A lack of production centres in Timor-Leste means that raw materials are not used to their full potential. With 63% of the population dependant on agriculture, farmers are relying on the domestic market and missing out on the opportunity to export their products. Timor has a history of producing spices and there is great potential for this high-value crop to thrive, but trade structures were lost during the war and farmers have never regained confidence in returning to the crop due to an absence of a market to sell to. Spices are now predominantly grown wild in the back yards of farmers’ houses and are mostly managed by female members of the household.
Commodity Exchange is a food processing business, which uses raw, local materials to create products for both domestic and export markets. In the initial stages of the business, Commodity Exchange has invested in setting up a processing unit for a variety of spices, including cloves, black pepper and areca nut (also known as betel nut), largely for export.
Commodity Exchange has strong business links to India and they intend to leverage these relationships to take advantage of recently developed bilateral agreements with the Government of Timor-Leste and India, whereby Timor-Leste gets preferential treatment for export, including duty free and preferential market access. As India is a large consumer of spices and Timor-Leste has an untapped potential for spice production, there is great investment potential for local processing of spices for export. The company has good local business intelligence and is also exploring the export potential in other locations such as Singapore, as well as other agricultural products to process, like banana and cassava chips.
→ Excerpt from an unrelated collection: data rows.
DFT results

| Compound | Space group | Case | Theory | Remark | Result | measured |
|---|---|---|---|---|---|---|
| Hg3S2Se | R3 | - | mBJ | - | theoretical lowest direct bandgap 0.444 eV | - |
| AuTlTe2 | I-4m2 | -2.25% biaxial strain in the (001) plane | MACE-MPA-0 (machine-learned potential) | - | E_strain 0.680 meV per atom; mean in-plane stress σ_∥ (positive = tensile) -0.128 GPa | - |
| MnS2 | Pa-3 | - | PBEsol | - | average DOS within approximately ±0.4 eV of the Fermi level 0.636 states/eV per atom; degree of spin polarisation around E_F -94.64 %; largest on-site spin moment 1.097 μB | MnS2 (pyrite, Pa-3): ordered moment = 5 μB (for Mn) |
| stannite Cu2HgSiTe4 | I-42m | - | r2SCAN | - | a-axis lattice constant 6.151 Å; lattice constant c 11.85 Å; density 6.419 g/cc; avg. NN distance r_NN 2.596 Å | a = 6.092, c = 11.831 Å (tetragonal), density = 6.5416 g/cm³ (tetragonal, calculated from X-ray cell) |
| Li7Mn4CoO12 | C2 | +2% biaxial strain in the (001) plane | PBEsol | not the ground state | a-axis lattice constant 5.122 Å; cell length b 8.592 Å; lattice constant c 9.480 Å; density 4.177 g/cc; avg. NN distance r_NN 1.954 Å; d_min(Li–first shell) 2.002 Å | - |
| CoCu | P63/mmc | +1.6% uniaxial strain along [1-100], other dimensions held | MEAM (force field) | - | E_strain 2.572 meV per atom; uniaxial stress (tension positive) 4.379 GPa | - |
| Zr2Ni3Ga | P63/mmc | - | PBE | - | average volume per atom 14.7 Å^3/atom | - |
| Sr4RuMnO8 | Cmmm | - | r2SCAN | - | largest on-site spin moment 3.640 μB | - |
| TlSbO2 | P4mm | - | PBE+D3(BJ) | - | elastic stiffness constant C13 17.78 GPa; elastic stiffness constant C33 31.31 GPa; elastic stiffness constant C44 22.83 GPa; Poisson's ratio from the Hill-averaged bulk and shear moduli 0.238 | - |
| IrSnO4 | Cmmm | +3% biaxial strain in the (100) plane, other dimensions held | PBE | - | avg. NN distance r_NN 2.050 Å; d_min(Ir–first shell) 2.019 Å; largest Ir–ligand distance in the first coordination shell 2.067 Å | - |
| Mo2S3Te | Imm2 | +2.25% biaxial strain in the (010) plane, other dimensions held | PBE+D3(BJ) | doubtful: the gap is so narrow that the bands may be inverted | harmonic mean of the directional hole effective masses 0.998 m₀ | - |
| PbSnI4 | R-3m | - | LDA | - | min. optical phonon freq. at Γ (imag. as negative) 20.02 cm^-1 | - |
| Si4SSe7 | C2 | - | PBE | - | electron effective mass m* 0.55 m₀ | - |
| B2 TiCo | Pm-3m | - | r2SCAN | - | average DOS within approximately ±0.2 eV of the Fermi level 0.547 states/eV per atom; mean Fermi velocity ⟨v_F⟩ 4.340 10⁵ m/s; degree of spin polarisation around E_F 65.93 %; largest on-site spin moment 1.489 μB | - |
| ZrGeTe | P4/nmm | -2.4% uniaxial strain along [001] | PBE+D3(BJ) | - | average volume per atom 20.7 Å^3/atom | unstrained ZrGeTe (P4/nmm): volume = 21.42 Å³/atom (diffraction) |
| GeSiO4 | Cmmm | +1% uniaxial strain along [001] | HSE06@PBE | - | theoretical lowest direct bandgap 4.790 eV | - |
| HfTiGe2O8 | Immm | - | B3LYP | - | theoretical VBM–CBM gap 3.34 eV | - |
| ZnTlGaO4 | R3m | - | WC | doubtful | harmonic mean of the directional hole effective masses 1.911 m₀ | - |
| PbSi7C8 | P3m1 | - | GFN1-xTB (tight binding) | - | elastic stiffness constant C13 79.75 GPa; elastic stiffness constant C33 413.4 GPa; elastic stiffness constant C44 100.5 GPa; Poisson's ratio from the Hill-averaged bulk and shear moduli 0.235; polycrystalline P-wave velocity 8.985 km s⁻¹; speed of sound (shear waves, polycrystal) 5.285 km s⁻¹ | - |
| Co4Hf4Ge7 | I4/mmm | -1% biaxial strain in the (001) plane | PBE | - | average volume per atom 14.9 Å^3/atom | - |
| KRbAu2 | Fm-3m | -0.8% biaxial strain in the (001) plane | PBE | - | average volume per atom 34.4 Å^3/atom | - |
| Mg4SSeTe2 | Pm | - | PET-OMAD-S (machine-learned potential) | - | average volume per atom 28.4 Å^3/atom | - |
| zircon-type ZrSiO4 | - | +1.5% biaxial strain in the (100) plane, other dimensions held | PBE | - | harmonic mean of the directional hole effective masses 2.328 m₀ | - |
| Pd2Fe3 | R-3m | - | EAM (force field) | - | elastic stiffness constant C44 43.59 GPa | - |
| aluminum antimonide (AlSb) | - | +1% uniaxial strain along [111] | GW (G₀W₀@PBE) | - | theoretical lowest direct bandgap 2.191 eV | unstrained AlSb (F-43m): smallest direct gap = 2.22 eV (300 K) |
| 2H-MoTe2 | P63/mmc | - | r²SCAN+rVV10 | - | a-axis lattice constant 3.546 Å; lattice constant c 14.21 Å; density 7.539 g/cc; avg. NN distance r_NN 2.724 Å; d_min(Te–first shell) 2.724 Å; largest Te–ligand distance in the first coordination shell 2.724 Å | a = 3.519, c = 13.963 Å (2H hexagonal, powder, 300 K, X-ray pair distribution function refinement), density = 7.7 g/cm³ (hexagonal, 298 K) |
| CsH2SbO4 | P21 | - | PBE+D3 | - | theoretical VBM–CBM gap 2.77 eV | - |
| antiperovskite Mn3GaC | - | spins ferromagnetic | PBEsol | - | average volume per atom 10.7 Å^3/atom | Mn3GaC (Pm-3m): volume = 11.83 Å³/atom (diffraction) |
| TiO2(B) | C2/m | -1% uniaxial strain along [010] | GFN1-xTB (tight binding) | - | average volume per atom 10.5 Å^3/atom | unstrained TiO2 (P42/mnm): volume = 10.41 Å³/atom (diffraction) |
| Y4Bi2NbSbSe14 | C2/m | - | LDA | doubtful: it includes the strain energy of another functional's geometry | ΔE_f -0.85 eV/atom | - |
| AuInSn | Cm | - | LDA | - | d_min(Au–first shell) 2.800 Å; largest Au–ligand distance in the first coordination shell 2.868 Å | - |
| copper gallium sulfide (CuGaS2) | P4/mmm | -2.4% uniaxial strain along [001], other dimensions held | PBEsol+D3 | - | average DOS within approximately ±0.2 eV of the Fermi level 0.360 states/eV per atom; mean Fermi velocity ⟨v_F⟩ 7.128 10⁵ m/s | - |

## BaZnCdO3 [Imm2]
TASK results
computed band gap: 2.08 eV

## monoclinic In4HfO8 [No. 12]
DD-RSH-CAM results
computed min. direct gap: 4.585 eV

## tetragonal Mo3IrPt2 [No. 123]
HSE06 hybrid DFT results
computed band gap: 0.00 eV

## monoclinic AlGaS3 [No. 9]
PET-OMat-S+D3(BJ) (machine-learned potential) results
K0: 39 GPa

First-principles data

[r²SCAN] cubic Ga5MgO8 in F-43m: total magnetic moment per atom = 0.00 Bohr magnetons per atom
[r²SCAN] La2Ti2O7 in P21: total magnetic moment per atom = 0.00 Bohr magnetons per atom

MDF is assisting Commodity Exchange with technical support in operationalising its spice processing facility and strengthening backward linkages with suppliers through continuous extension support to farmers. Improving farmer knowledge will ensure consistency and quality of supply of good quality spices. Alongside this, there will be support to develop technical expertise in-house to operate the processing unit, which will ensure timely processing of the spices, as well as supporting the cost of packaging machinery to enable access to the retail market. Having a continuous supply will also demonstrate the commercial viability of Timorese spices for the export market. Reviving spice production and creating a stable market for sales has the potential to create additional, supplementary income, particularly for female farmers.